Re: [PATCH RFC v2 0/4] coredump: mitigate privilege escalation of process coredump

ebiederm@xxxxxxxxxxxx (Eric W. Biederman) · Mon, 03 Jan 2022 16:11:38 -0600

Wander Lairson Costa <wander@xxxxxxxxxx> writes:

Have you seen the discussion at:
https://lkml.kernel.org/r/20211221021744.864115-1-longman@xxxxxxxxxx
?

Adding a few people from that conversation.

> v2
> ==
>
> Patch 02 conflicted with commit 92307383082d("coredump:  Don't perform
> any cleanups before dumping core") which I didn't have in my tree. V2
> just changes the hunk
>
> +#define PF_SUID   0x00000008
>
> To
>
> +#define PF_SUID   0x01000000
>
> To merge cleanly. Other than that, it is the same patch as v1.
>
> v1
> ==
>
> A set-uid executable might be a vector to privilege escalation if the
> system configures the coredump file name pattern as a relative
> directory destiny. The full description of the vulnerability and
> a demonstration of how we can exploit it can be found at [1].
>
> This patch series adds a PF_SUID flag to the process in execve if it is
> set-[ug]id binary and elevates the new image's privileges.
>
> In the do_coredump function, we check if:
>
> 1) We have the SUID_FLAG set
> 2) We have CAP_SYS_ADMIN (the process might have decreased its
>    privileges)
> 3) The current directory is owned by root (the current code already
>    checks for core_pattern being a relative path).
> 4) non-privileged users don't have permission to write to the current
>    directory.

Which is a slightly different approach than we have discussed
previously.

Something persistent to mark the processes descended from the suid exec
is something commonly agreed upon.

How we can dump core after that (with the least disruption is the
remaining question).

● Task description: List the four conditions that, according to the message about coredump privilege escalation, are checked in the do_coredump function. Leave out the remarks in parentheses.

● Data excerpts:
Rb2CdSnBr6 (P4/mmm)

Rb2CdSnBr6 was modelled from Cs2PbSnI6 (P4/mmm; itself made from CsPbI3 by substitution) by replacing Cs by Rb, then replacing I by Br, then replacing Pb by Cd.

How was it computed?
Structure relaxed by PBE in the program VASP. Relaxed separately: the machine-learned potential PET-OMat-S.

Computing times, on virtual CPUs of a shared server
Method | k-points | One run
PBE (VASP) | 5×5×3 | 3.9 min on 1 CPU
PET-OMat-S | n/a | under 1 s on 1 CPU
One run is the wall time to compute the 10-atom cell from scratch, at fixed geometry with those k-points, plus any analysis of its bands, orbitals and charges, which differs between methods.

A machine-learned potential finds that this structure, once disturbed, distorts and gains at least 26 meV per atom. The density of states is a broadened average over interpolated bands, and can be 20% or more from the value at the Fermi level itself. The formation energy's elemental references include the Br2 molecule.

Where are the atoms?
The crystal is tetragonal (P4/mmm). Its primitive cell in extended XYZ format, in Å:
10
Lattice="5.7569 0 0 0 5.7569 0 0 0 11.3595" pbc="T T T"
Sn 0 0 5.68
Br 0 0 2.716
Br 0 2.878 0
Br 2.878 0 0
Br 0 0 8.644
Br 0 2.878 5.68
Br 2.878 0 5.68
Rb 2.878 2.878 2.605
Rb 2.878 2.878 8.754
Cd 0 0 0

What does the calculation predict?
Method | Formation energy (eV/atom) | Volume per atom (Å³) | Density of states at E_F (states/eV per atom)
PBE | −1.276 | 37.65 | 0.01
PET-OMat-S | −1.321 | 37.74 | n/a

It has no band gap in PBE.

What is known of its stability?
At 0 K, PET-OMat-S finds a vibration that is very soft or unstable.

---

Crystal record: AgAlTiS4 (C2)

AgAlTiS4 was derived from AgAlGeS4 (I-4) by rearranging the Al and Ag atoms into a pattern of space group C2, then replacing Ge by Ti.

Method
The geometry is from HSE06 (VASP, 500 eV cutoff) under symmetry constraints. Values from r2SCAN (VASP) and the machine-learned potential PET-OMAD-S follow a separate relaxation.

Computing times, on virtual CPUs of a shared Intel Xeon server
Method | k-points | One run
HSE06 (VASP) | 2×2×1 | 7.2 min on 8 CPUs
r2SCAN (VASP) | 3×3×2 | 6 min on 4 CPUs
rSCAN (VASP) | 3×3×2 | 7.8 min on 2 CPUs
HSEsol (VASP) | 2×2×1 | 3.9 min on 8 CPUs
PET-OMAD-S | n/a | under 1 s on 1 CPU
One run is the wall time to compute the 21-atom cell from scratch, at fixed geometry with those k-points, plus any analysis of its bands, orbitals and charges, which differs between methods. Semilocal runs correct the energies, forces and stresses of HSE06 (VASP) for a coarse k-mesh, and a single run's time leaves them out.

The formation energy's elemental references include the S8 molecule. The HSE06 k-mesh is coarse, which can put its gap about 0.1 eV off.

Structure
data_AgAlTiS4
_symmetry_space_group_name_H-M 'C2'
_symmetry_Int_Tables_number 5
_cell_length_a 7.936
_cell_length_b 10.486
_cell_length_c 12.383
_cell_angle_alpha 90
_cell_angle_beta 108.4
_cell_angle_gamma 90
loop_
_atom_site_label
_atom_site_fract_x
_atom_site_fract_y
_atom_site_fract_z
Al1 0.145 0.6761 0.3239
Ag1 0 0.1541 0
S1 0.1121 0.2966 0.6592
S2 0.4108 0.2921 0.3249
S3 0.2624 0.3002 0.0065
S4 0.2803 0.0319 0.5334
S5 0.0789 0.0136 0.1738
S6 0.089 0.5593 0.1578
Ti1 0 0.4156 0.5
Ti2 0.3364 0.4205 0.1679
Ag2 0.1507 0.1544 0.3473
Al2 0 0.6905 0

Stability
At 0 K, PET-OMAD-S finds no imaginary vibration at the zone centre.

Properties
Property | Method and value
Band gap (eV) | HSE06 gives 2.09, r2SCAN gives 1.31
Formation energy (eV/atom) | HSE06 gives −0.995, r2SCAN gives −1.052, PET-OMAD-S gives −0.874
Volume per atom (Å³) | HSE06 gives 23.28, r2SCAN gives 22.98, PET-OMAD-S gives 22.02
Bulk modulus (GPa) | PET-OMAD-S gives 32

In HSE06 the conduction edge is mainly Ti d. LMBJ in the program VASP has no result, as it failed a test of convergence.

● Result of the exercise:
- We have the SUID_FLAG set
- We have CAP_SYS_ADMIN
- The current directory is owned by root
- non-privileged users don't have permission to write to the current directory